High quality engineering time will be a significant expensive of any data platform unless methods of sharing expertise can be found - as demonstrated by collaborative maintenance initiatives such as OpenStreetMap. However many of the wonderful engineers we have worked with who have been very interested in open data and academic research don’t have money as a major motivator. Furthermore, though they will of course be interested in the project they will also have many people wanting to work with them and are likely also to want to advance their own initiatives/ideas. Research software engineers are ideal for Colouring Cities as these engineers come from academia and so the research aspect is already a priority for them. Their work is also already coordinated by academic departments, so we recommend our CCRP partners collaborating with such teams wherever possible. The more our open code is tested and the more countries/academic departments come on board the more a diverse groups of great engineers will become involved. The idea is that though most of CCRP work will involve engineers developing high quality databases for their own countries, some time will be able to be given by each to co-work on Colouring Cities core open code. If there are 20 countries in the pool that is potentially a lot of engineering time, and PI time, available to improve core code features that then benefits/ speeds up work for everyone. Furthermore if one team in a country has questions or issues others can help answer these. This is already happening and the Software Sustainability Institute funded our technical architecture advisor Tom Russell to coordinate engineering discussions with CCRP international engineers last year. Worth noting that Colouring Bogota is testing a fantastic model driven by engineering students.

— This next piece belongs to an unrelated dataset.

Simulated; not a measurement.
{"conductor": "NiAl (CsCl type)", "boundary": "Σ5 (210)[001] symmetric tilt boundary", "disorientation_deg": 36.9, "guest": "Al in place of Ni", "series": ["The resistance that guests add to the Σ5 (210)[001] symmetric tilt boundary of NiAl (CsCl type)", "The resistance that Al adds to conductors' grain boundaries"], "method": "Landauer transmission at zero bias between two semi-infinite perfect crystals, from plane-wave PAW DFT in our DFT code, in r²SCAN, PBEsol and LAK (the meta-GGA of Lebeda, Aschebrock and Kümmel), all on one structure. The junction's potential comes from a slab of 78 atoms, with about 15 Å or more of each crystal, k-points that span 38 Å or more, a Gaussian smearing of 0.1 eV and no search for lower electronic states. Each crystal's potential comes from a bulk run of its own. The plane waves fade out smoothly around 480 eV in r²SCAN, 360 eV in PBEsol and 570 eV in LAK. The conductance per area, G, is averaged over the electrons' energies at 300 K, with the atoms at rest, and is summed over 719 inequivalent k-points in r²SCAN, which the program refined. With G₁ and G₂ the perfect crystals' ballistic conductances, the specific resistance is 1/G − (1/G₁ + 1/G₂)/2, a formula that takes the arriving electrons' directions to be randomised. 1 fΩ m² is 10⁻¹⁵ Ω m². Those sizes and methods are of the cell with 5.45 guests per nm². The clean boundary has the same cutoffs, in its own repeat.", "structure_found_by": "The clean boundary is flat, ordered and at 0 K. 932 trials on interatomic potentials, ranked by the learned potential PET-MAD, proposed its forms, at the crystal's own composition. r²SCAN relaxed the best in a periodic bicrystal, whose boundaries are about 14 Å apart, and this is the lowest that ended soundly, or the simplest that ties with it. It was then set between two perfect crystals at r²SCAN's lattice, which were held at the offset of that bicrystal's grains, and r²SCAN relaxed the 21 Å between them again, in a slab with about 7 Å or more of each. At 1.36 guests per nm², a learned potential proposed the guest's sites, r²SCAN relaxed 5 of them, and the lowest sound one was taken. Each denser cell starts from that site in a smaller repeat, with no new search, so it needn't be the lowest form at its coverage, and whether it would form wasn't calculated. Every cell was relaxed as a bicrystal with guests at one of its two boundaries, whose grains could part and slide, and then between perfect crystals as the clean one was. The guests are an ordered array, and not a random one. The dilute guest had no moment over 0.1 μB, so no cell has spin.", "tests": "On 15 ordered grain boundaries in 11 conductors, 25 Å of each crystal in the slab changed the resistance by at most 0.5%. We also tested leaving out the program's second, refined self-consistent run. After a Gaussian smearing of 0.1 eV, that changed the resistance by about 1% at most in 15 boundaries of elemental metals, but by 5.5% in copper's coherent twin, which reflects only 3%, and by up to 10% in compounds. With Fermi–Dirac occupations at 300 K and k-points that span 57 Å, it changed by at most 2.5% in 18 small boundaries of six compounds, which include that worst one. Relaxing a region about 10 Å thicker around each of those boundaries changed its resistance by at most 2%. As a second code, SIESTA with TBtrans repeated 103 of our smaller ordered boundaries in PBEsol, on the same structures and by the same formula. Of those, 45 had a guest, and 86 were drawn at random. It gave no result on 1 more. It hadn't finished 12 more. Our DFT code's whole resistance differed from SIESTA's by a median 1.3%, and by at most 20%. In seven null tests, in which the guest was the host's own atom in a shaken supercell, the resistance came within 1.5% of the clean boundary's, and our margin for a real change is twice that. Without the refined run, what the guests add in the main method moved by a median 0.2% of the clean boundary's resistance, and by at most 3%, in 51 cells of 19 cases. A null test at copper's coherent twin was then 3.6% off, so without that run the margin is 7% at a boundary that reflects under a tenth.", "lab_check": "We found no usable measurement of what a known amount of an impurity adds to a boundary's resistance. On elemental metals' clean boundaries this method missed its lab check, as in earlier studies, since real polycrystals resisted up to several times as much.", "the_dilute_site": {"about": "In r²SCAN, PBEsol and RPBE, on r²SCAN's structures, scaled to each method's lattice, at a fixed length and at 0 K. A negative energy favours the boundary over the guest's lowest such site in the bulk. In 20 tests, twice the area moved such an energy by about 0.04 eV on average (3 to 6% of the mean size), and by 0.2 eV at most. The lab check above isn't of these energies.", "sort": "in place of Ni", "distance_from_the_boundary's_plane_A": 0.27, "segregation_energy_eV": {"r²SCAN": -1.1, "PBEsol": -1.07, "RPBE": -1.0}}, "by_coverage": [{"guests_per_nm2": 1.36, "guests'_spacing_along_their_rows_and_between_those_A": [8.6, 8.6], "doubts": ["Some of these results are doubtful; see the notes after them."], "results": {"r²SCAN": {"specific_resistance_fOhm_m2": 0.889, "conductance_per_fOhm_m2": 0.5341, "perfect_crystal's_ballistic_conductance_per_fOhm_m2": 1.02, "percent_of_channels_reflected": 47.5, "program's_estimate_of_the_k_sum's_error_in_the_conductance_percent": 0.7}, "PBEsol": {"specific_resistance_fOhm_m2": 0.849, "conductance_per_fOhm_m2": 0.5473, "perfect_crystal's_ballistic_conductance_per_fOhm_m2": 1.02, "percent_of_channels_reflected": 46.5, "program's_estimate_of_the_k_sum's_error_in_the_conductance_percent": 0.7}, "LAK": {"specific_resistance_fOhm_m2": 0.926, "conductance_per_fOhm_m2": 0.523, "perfect_crystal's_ballistic_conductance_per_fOhm_m2": 1.01, "percent_of_channels_reflected": 48.4, "program's_estimate_of_the_k_sum's_error_in_the_conductance_percent": 0.7}}, "clean_boundary's_specific_resistance_fOhm_m2": {"r²SCAN": 0.817, "PBEsol": 0.783, "LAK": 0.851}, "added_resistance_fOhm_m2": {"r²SCAN": 0.072, "PBEsol": 0.066, "LAK": 0.075}, "added_as_percent_of_the_clean": {"r²SCAN": 9, "PBEsol": 8, "LAK": 9}, "agreement": "All 3 methods with a value have it raise the resistance, by 8% to 9%.", "in_r²SCAN": {"guest's_neighbours_within_1.25_times_its_shortest_bonds_A": {"Ni": [2.37, 2.37, 2.73, 2.76, 2.76, 2.76], "Al": [2.58, 2.58, 2.6, 2.71, 2.71, 2.81]}, "widening_over_the_clean_boundary_A": 0.06, "grains'_slide_from_the_start_A": 0.03, "largest_change_in_a_distance_under_3.5_A_from_the_start_A": 0.02, "guest's_Bader_charge_e": "left out, as the program doubted its basins"}, "notes_on_the_results": {"doubts": ["In r²SCAN and PBEsol and LAK this cell or the clean one lacks the second, refined self-consistent run, so their difference is less sure."]}}, {"guests_per_nm2": 2.73, "guests'_spacing_along_their_rows_and_between_those_A": [5.7, 6.4], "doubts": ["Some of these results are doubtful; see the notes after them."], "results": {"r²SCAN": {"specific_resistance_fOhm_m2": 0.983, "conductance_per_fOhm_m2": 0.5091, "perfect_crystal's_ballistic_conductance_per_fOhm_m2": 1.02, "percent_of_channels_reflected": 50.0, "program's_estimate_of_the_k_sum's_error_in_the_conductance_percent": 0.7}, "PBEsol": {"specific_resistance_fOhm_m2": 0.936, "conductance_per_fOhm_m2": 0.5226, "perfect_crystal's_ballistic_conductance_per_fOhm_m2": 1.02, "percent_of_channels_reflected": 48.9, "program's_estimate_of_the_k_sum's_error_in_the_conductance_percent": 0.8}, "LAK": {"specific_resistance_fOhm_m2": 1.02, "conductance_per_fOhm_m2": 0.499, "perfect_crystal's_ballistic_conductance_per_fOhm_m2": 1.01, "percent_of_channels_reflected": 50.8, "program's_estimate_of_the_k_sum's_error_in_the_conductance_percent": 0.7}}, "clean_boundary's_specific_resistance_fOhm_m2": {"r²SCAN": 0.817, "PBEsol": 0.783, "LAK": 0.851}, "added_resistance_fOhm_m2": {"r²SCAN": 0.165, "PBEsol": 0.153, "LAK": 0.168}, "added_as_percent_of_the_clean": {"r²SCAN": 20, "PBEsol": 20, "LAK": 20}, "agreement": "All 3 methods with a value have it raise the resistance, by 20%.", "in_r²SCAN": {"guest's_neighbours_within_1.25_times_its_shortest_bonds_A": {"Ni": [2.39, 2.39, 2.66, 2.82, 2.87, 2.87], "Al": [2.59, 2.6, 2.6, 2.71, 2.71, 2.8]}, "widening_over_the_clean_boundary_A": 0.14, "grains'_slide_from_the_start_A": 0.1, "largest_change_in_a_distance_under_3.5_A_from_the_start_A": 0.28, "guest's_Bader_charge_e": "left out, as the program doubted its basins"}, "notes_on_the_results": {"doubts": ["In r²SCAN and PBEsol and LAK this cell or the clean one lacks the second, refined self-consistent run, so their difference is less sure."]}}, {"guests_per_nm2": 5.45, "guests'_spacing_along_their_rows_and_between_those_A": [2.9, 6.4], "doubts": ["Some of these results are doubtful; see the notes after them."], "results": {"r²SCAN": {"specific_resistance_fOhm_m2": 1.08, "conductance_per_fOhm_m2": 0.4835, "perfect_crystal's_ballistic_conductance_per_fOhm_m2": 1.02, "percent_of_channels_reflected": 52.4, "program's_estimate_of_the_k_sum's_error_in_the_conductance_percent": 0.7}, "PBEsol": {"specific_resistance_fOhm_m2": 1.02, "conductance_per_fOhm_m2": 0.4995, "perfect_crystal's_ballistic_conductance_per_fOhm_m2": 1.02, "percent_of_channels_reflected": 51.1, "program's_estimate_of_the_k_sum's_error_in_the_conductance_percent": 0.7}, "LAK": {"specific_resistance_fOhm_m2": 1.12, "conductance_per_fOhm_m2": 0.4747, "perfect_crystal's_ballistic_conductance_per_fOhm_m2": 1.01, "percent_of_channels_reflected": 53.2, "program's_estimate_of_the_k_sum's_error_in_the_conductance_percent": 0.7}}, "clean_boundary's_specific_resistance_fOhm_m2": {"r²SCAN": 0.817, "PBEsol": 0.783, "LAK": 0.851}, "added_resistance_fOhm_m2": {"r²SCAN": 0.267, "PBEsol": 0.241, "LAK": 0.269}, "added_as_percent_of_the_clean": {"r²SCAN": 33, "PBEsol": 31, "LAK": 32}, "agreement": "All 3 methods with a value have it raise the resistance, by 31% to 33%.", "in_r²SCAN": {"guest's_neighbours_within_1.25_times_its_shortest_bonds_A": {"Ni": [2.46, 2.46, 2.56], "Al": [2.72, 2.72, 2.72, 2.8, 2.86, 2.86, 2.91, 2.91]}, "widening_over_the_clean_boundary_A": 0.49, "grains'_slide_from_the_start_A": 0.64, "largest_change_in_a_distance_under_3.5_A_from_the_start_A": 0.63, "guest's_Bader_charge_e": 0.86}, "notes_on_the_results": {"doubts": ["From its start at the searched site the grains slid by 0.6 Å, and neighbours' distances changed by up to 0.6 Å. So the boundary has changed its form, and the added resistance includes that.", "In r²SCAN and PBEsol and LAK this cell or the clean one lacks the second, refined self-consistent run, so their difference is less sure."]}}], "the_boundary": {"about": "In r²SCAN, for the clean boundary in the periodic bicrystal. A bond joins unlike atoms within 3.1 Å. An atom is disturbed if its neighbours lie, as a root mean square, over a tenth of the shortest bond from their places in either grain.", "lattice_constants_A": [2.864, 2.864, 2.864], "energy_J_m2": 1.189, "excess_volume_A3_per_A2": 0.34, "repeat's_area_A2": 18.3, "the_boundary's_plane_is": "no mirror or glide plane", "disturbed_atoms_per_nm2": 43.6, "net_bonds_missing_per_nm2": 27.3, "shortest_distances_A": {"bicrystal": {"Al–Al": 2.8, "Al–Ni": 2.37, "Ni–Ni": 2.48}, "bulk": {"Al–Al": 2.86, "Al–Ni": 2.48, "Ni–Ni": 2.86}}}, "structure_at_5.45_guests_per_nm2": {"guest's_place_among_the_atoms_between_counted_from_0": 15, "repeat_in_the_plane_A": [[2.8638, 0.0, 0.0], [0.0, 6.4036, 0.0]], "lower_crystal": {"fills_the_heights_below_A": 4.267, "vectors_A": [[2.8638, 0.0, 0.0], [0.0, 6.4036, 0.0], [0.0, -2.5614, 1.2807]], "atoms_A": [["Ni", -0.717, 4.899, 5.228], ["Al", 0.715, 4.259, 7.149]]}, "atoms_between_A": [["Al", 0.715, 2.983, 4.592], ["Ni", 2.147, 4.908, 5.234], ["Al", 0.715, 0.428, 5.87], ["Ni", 2.147, 2.358, 6.519], ["Al", 0.715, 4.266, 7.159], ["Ni", 2.147, 6.185, 7.79], ["Al", 0.715, 1.705, 8.421], ["Ni", 2.147, 3.61, 9.098], ["Al", 0.715, 5.538, 9.705], ["Ni", 2.147, 1.07, 10.32], ["Al", 0.715, 2.978, 11.049], ["Ni", 2.147, 4.902, 11.621], ["Al", 0.715, 0.462, 12.21], ["Ni", 2.147, 2.354, 13.041], ["Al", 0.715, 4.316, 13.591], ["Al", 2.147, 0.267, 14.517], ["Al", 2.147, 2.762, 15.596], ["Ni", 0.715, 0.824, 16.437], ["Al", 2.147, 5.279, 16.951], ["Ni", 0.715, 3.361, 17.533], ["Al", 2.147, 1.481, 18.29], ["Ni", 0.715, 5.945, 18.86], ["Al", 2.147, 4.036, 19.5], ["Ni", 0.715, 2.149, 20.174], ["Al", 2.147, 0.202, 20.796], ["Ni", 0.715, 4.689, 21.417], ["Al", 2.147, 2.765, 22.091], ["Ni", 0.715, 0.829, 22.721], ["Al", 2.147, 5.312, 23.356], ["Ni", 0.715, 3.389, 24.016], ["Al", 2.147, 1.47, 24.64], ["Ni", 0.715, 5.955, 25.287]], "upper_crystal": {"fills_the_heights_above_A": 25.601, "vectors_A": [[-2.8638, 0.0, 0.0], [0.0, -6.4036, 0.0], [0.0, 2.5614, 1.2807]], "atoms_A": [["Ni", 3.579, 2.118, 20.158], ["Al", 2.147, 2.758, 22.079]]}}, "run_times": ["r²SCAN relaxation between two leads, in our DFT code (54 atoms): 8 s on one H200.", "r²SCAN relaxation of a bicrystal and its third vector, in our DFT code, 4 runs (88 to 176 atoms): 36 to 184 s each on 32 vCPUs (AMD EPYC, AMD EPYC 9755, Intel Xeon).", "r²SCAN relaxation between two leads, in our DFT code, 3 runs (54 to 216 atoms): 54 to 257 s each on 32 vCPUs (AMD EPYC, AMD EPYC 9755).", "r²SCAN transmission in our DFT code (312 atoms): 321 s on one H100.", "PBEsol transmission in our DFT code (312 atoms): 278 s on one H100.", "LAK transmission in our DFT code, 2 runs (78 to 312 atoms): 55 to 376 s each on one H100.", "r²SCAN transmission in our DFT code, 3 runs (78 to 156 atoms): 456 to 2,977 s each on 32 vCPUs (AMD EPYC 9755).", "PBEsol transmission in our DFT code, 3 runs (78 to 156 atoms): 381 to 1,455 s each on 32 vCPUs (AMD EPYC, Intel Xeon).", "LAK transmission in our DFT code, 2 runs (78 to 156 atoms): 380 to 5,646 s each on 32 vCPUs (AMD EPYC, AMD EPYC 9755).", "r²SCAN relaxation of a bicrystal and its third vector, in our DFT code, 2 runs (44 atoms): 28 to 119 s each on 16 vCPUs (AMD EPYC 9755, Intel Xeon 6975P-C)."]}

Is the Colouring Cities Research Programme (CCRP) there to support the Colouring London project or how can you describe the relationship between those two?

The CCRP has evolved out of the development of Colouring London. Colouring London has to date operated as the open code prototype for CCRP international partners. However from this year we are changing this model. Colouring London will now be renamed and expanded this year to become Colouring Britain. Core code from colouring London has now been copied into a new repository called core-colouring cities. Features and issues in this GitHub repository will now be co-worked on by engineers from all participating CCRP countries. Turing will continue to oversee code additions and changes.

You want to use Artificial Intelligence in the future - what will that look like?

Our engineers are already beginning to test use of AI in the development of our open code and this year we will begin to develop algorithms to support rapid large-scale inference specific types of data based on footprint size, shape and specific configuration. What we are really interested in in future working with academic partners to use AI to begin to identify underlying patterns and relationships within the data. But this can only happen once we have collected enough data/ huge amounts of data within and across countries for such patterns and cycles to be able to be identified. This is what CCRP platforms are set up, in this first stage, to do. We’re interested in for example better understanding the relationship between building form and construction and urban health, to look at deprivation cycles in urban areas over more than 100 years and identify whether areas of high deprivation largely remain (as they do in London) in the same areas despite a century of policies, to begin to understand why retrofit is occurring more rapidly in some geographic locations than others, and to see what are patterns that are common across countries or specific to a single nation? But we also need to do this in a way that always maximise security and privacy of international platform users and of building occupiers. So a lot more discussion is needed and a lot more work undertaken around ethical issues as we go.